If you've ever planned an elaborate vacation that you couldn't afford, gave up drinking for two months just so you could splurge on a Kate Spade bag/stock up on all organic food, or wondered why God would be so cruel as to give you champagne tastes on a beer budget, chances are you know the crushing reality of what it's like to be broke with expensive taste. It's both a blessing and a curse to prefer quality over quantity, and your budgeting style has been honed to the point where you know exactly how many lunches you need to eat (organic) peanut butter and crackers for in order to afford those Manolo Blahniks without your power getting shut off. You practically live by the quote: "Anyone who lives within their means suffers from a lack of imagination," and it's your wildest fantasy that one fine day you'll be able to afford the lifestyle you want without having to worry about how you're going to make rent.
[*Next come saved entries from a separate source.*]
DFT results

Crystal & Space group & System & Theory & Remark & Result \\
\hline
ScGa2AlSe6 & R3, #146 & - & LDA & - & hole mass (harmonic mean over directions) 0.789 m_e; shear modulus (Hill average) 26.84 GPa; Young's modulus (Hill average) 72.29 GPa; elastic constant C11 122.5 GPa; elastic constant C12 65.83 GPa \\
Pb2ZrTiO6 & Amm2 & - & PBE & - & hole mass (harmonic mean over directions) 0.589 m_e \\
Y3AlO6 & Cm, #8 & biaxially strained by -1.2% in the (001) plane & PBEsol & doubtful & hole mass (harmonic mean over directions) 3.106 m_e \\
ordered Cd0.5Zn0.5Te & P3m1, #156 & - & GLLB-SC & - & hole mass (harmonic mean over directions) 0.242 m_e \\
Sr3HfTi2O9 & P4/mmm, #123 & +1.2% axial strain in the [001] direction & r2SCAN+rVV10 & - & hole mass (harmonic mean over directions) 1.425 m_e \\
monoclinic Na2CO3 & - & biaxially strained by -1.5% in the (001) plane & mBJ & doubtful & hole mass (harmonic mean over directions) 3.889 m_e \\
cubic BaCl2 & Fm-3m & +1% uniaxial strain along [001] & PBEsol & - & hole mass (harmonic mean over directions) 1.121 m_e; energy relative to the unstrained cell 0.336 meV/atom; uniaxial stress, positive in tension 0.438 GPa \\
ordered Hf0.5Zr0.25Ti0.25O2 & Pm, #6 & - & PBEsol & doubtful & hole mass (harmonic mean over directions) 1.463 m_e \\
MgCdSn2O6 & R3 & +2% biaxial strain in the (0001) plane, other dimensions held & PBEsol & - & hole mass (harmonic mean over directions) 2.291 m_e; energy relative to the unstrained cell 11.16 meV/atom; mean in-plane stress, positive in tension 7.459 GPa \\
Ge5Si7 & P3m1 & - & PW91 & - & hole mass (harmonic mean over directions) 0.177 m_e \\
ordered AlP0.25As0.5Sb0.25 & Pm, #6 & - & PBE+D3 & - & hole mass (harmonic mean over directions) 0.365 m_e \\
NaSnP & P63mc & +1% biaxial strain in the (10-10) plane & RPBE & - & hole mass (harmonic mean over directions) 0.457 m_e; energy relative to the unstrained cell 0.991 meV/atom; mean in-plane stress, positive in tension 0.585 GPa \\
La2YLuO6 & P3m1 & +1% uniaxial strain along [11-20] & revPBE & doubtful & hole mass (harmonic mean over directions) 3.485 m_e \\
GaSe & - & freestanding sheet & PBE & - & hole mass (harmonic mean over directions) 3.166 m_e \\
ScAlO3 & R32, #155 & under an applied pressure of 2 GPa & revPBE & doubtful & hole mass (harmonic mean over directions) 1.248 m_e \\
Th2N2S & I4/mmm, #139 & - & LDA & doubtful & hole mass (harmonic mean over directions) 0.457 m_e \\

First-principles data

## C6H2N3Cl3 [P21]
r2SCAN+rVV10 results
energy above hull (E_hull): 337 meV atom⁻¹
atomization energy per atom: 4.84 eV atom⁻¹
density ρ: 1.90 g/cm³

## orthorhombic CdMg2Se2Te [Cmc21, #36]
r2SCAN+rVV10 shifted to the HSE06 gap results
refractive index for 589 nm light polarised parallel to the a-axis: 2.43
b-axis refractive index at 589 nm: 2.43
index of refraction for c-polarized light (589 nm): 2.45

## Y2ZrRu [Imm2]
r²SCAN results
average Bader volume per Y atom: 18.7 Å^3
average Bader volume per Zr atom: 26.1 Å^3
average Bader volume per Ru atom: 33.1 Å^3

## orthorhombic La2N4U [Pbam, #55]
r²SCAN results
energy above hull (E_hull): 0.0 meV atom⁻¹
atomization energy per atom: 6.34 eV atom⁻¹
density ρ: 8.37 g/cm³
formation energy with SOC: -1.728 eV atom⁻¹

## monoclinic Ba2CaCuF14Mn2 [C2/c, #15]
HSE results
theoretical Eg: 3.9 eV

## orthorhombic CY3Zn [Pnma, #62]
r²SCAN results
second-order elastic constant C11: 138 GPa
second-order elastic constant C12: 47.0 GPa
second-order elastic constant C13: 47.8 GPa
second-order elastic constant C22: 124 GPa
second-order elastic constant C23: 58.1 GPa
second-order elastic constant C33: 116 GPa

## orthorhombic AgCl4Cu2Fr [I222, #23]
r2SCAN+rVV10 results
effective mass of holes in the b direction: 1.9 m0
effective hole mass along the crystallographic c axis: 2.4 m0
a-axis hole effective mass: 5.5 m0

## I-Cu2S4W
r2SCAN+rVV10 results
second-order elastic constant C11: 122 GPa
second-order elastic constant C12: 14.4 GPa
second-order elastic constant C13: 12.6 GPa
second-order elastic constant C33: 28.1 GPa
second-order elastic constant C44: 12.9 GPa
second-order elastic constant C66: 23.4 GPa

## trigonal Ag2Br9Cs3U [P-3m1, #164]
r2SCAN+U shifted to the HSE06 gap results
theoretical absorption onset relative to the band gap: 0.07 eV
lowest photon energy with direct absorption coefficient α_dir ≥ 10 μm⁻¹: 1.96 eV
optical absorption coefficient for vertical transitions at a wavelength of 589 nm: 8.9 per μm
ideal solar conversion efficiency of a 0.5 micron thick PV cell without phonon-assisted absorption: 20.2 %

## TmBiCl6 [C2]
r2SCAN+rVV10 results
hole mass 13° off the bc-plane normal: 2.1 m0
hole effective mass mh* at 13° from [001]: 4.1 m0
effective mass of holes in the b direction: 5.3 m0

## rhombohedral Al6Ba2GaPd [R-3m, #166]
r²SCAN results
Al-site Vzz: -2.77 ×10²¹ V/m²
EFG asymmetry parameter η at the Al site: 0.11
magnitude of CQ(Al): 9.83 MHz
highest zero-field quadrupole resonance frequency of the Al nuclei: 2.94 MHz

## Ca3NiGa3 [C2/m]
r²SCAN results
minimum nickel–gallium bond distance d_min: 2.37 angstrom
shortest Ga–Ga bond length: 2.67 angstrom
minimum calcium–gallium bond distance d_min: 3.08 angstrom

crystal & symmetry & theory & remark & ΔH_f [eV atom⁻¹] \\
\hline
tetragonal AgNaIn₂Te₄ & I4̄ & DFT-HSE06 & doubtful: it includes the strain energy of another functional's geometry & -0.56 \\
hexagonal Zr₆AuBi₂ & P6̄2m & DFT-r2SCAN & - & -0.47 \\
tetragonal Ag₄CuAuV₂Te₈ & I4̄m2 & PET-OMat-S (machine-learned potential) & - & -0.19 \\
monoclinic PtV₂S₆ & C2/m & rVV10 & - & -0.76 \\
Y2Ni4In3 & P-3m1 & DFT-r2SCAN & - & -0.35 \\
rhombohedral Hf₂V₃Os & R3̄m & BEEF-vdW & doubtful: it includes the strain energy of another functional's geometry & -0.36 \\
orthorhombic RuRhNiAg & Cmm2 & DFT (LDA) & doubtful: it includes the strain energy of another functional's geometry & 0.40 \\
monoclinic C₇H₈P₄Te & P2₁ & r2SCAN+D3(BJ) & - & 0.13 \\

Until then, you'll be resourceful, creative, and the master of stretching a dollar to live out your caviar dreams. C'est la vie!

  • 1

    You've attempted to duplicate your favorite takeout meal from scratch

    You *think* it'll be cheaper, but by the time you've purchased all the ingredients to make a sashimi roll with black truffle shavings, it ends up costing more than if you'd just splurged bought it from a restaurant in the first place.
  • 2

    You've justified putting your health at risk

    You'll likely be eating peanut butter and crackers for two weeks after you buy those Beyonce tickets, but it's worth it. You've become a master of calculating the sacrifices you need to make to get what you want. You're buying a priceless, once-in-a-lifetime experience, you tell yourself. What are you going to remember in five years -- that time you watched Bey sing 'Drunk in Love' with Jay-Z, or the time you ate office snacks in lieu of lunch for two weeks? You know the answer.
  • 3

    Your pet eats only the best organic food

    ...even if that means you occasionally have to skip lunch to afford it. Only the best for Sir Meowington.
  • 4

    You vacation once a month... on Google maps

    Maybe you could afford to go... if you were willing to eat ramen for the rest of your life. In the meantime, you'll get drunk and pretend these Google street views are actually your cab driver picking you up from the airport and taking you to the best five-star resort in town. 
  • 5

    You've given up drinking so you can afford a luxury brand

    Or if you do drink occasionally, you'll compromise by eating a can of black beans for dinner. Your budgeting techniques are nothing short of drastic, but you never lose sight of your goals.
  • 6

    Your fridge contains a mix of pricey Kombucha drinks and cheap, off-brand condiments

    Your heart says Whole Foods, but your bank account says Food 4 Less, so you carefully pick and choose what to compromise on and what to indulge.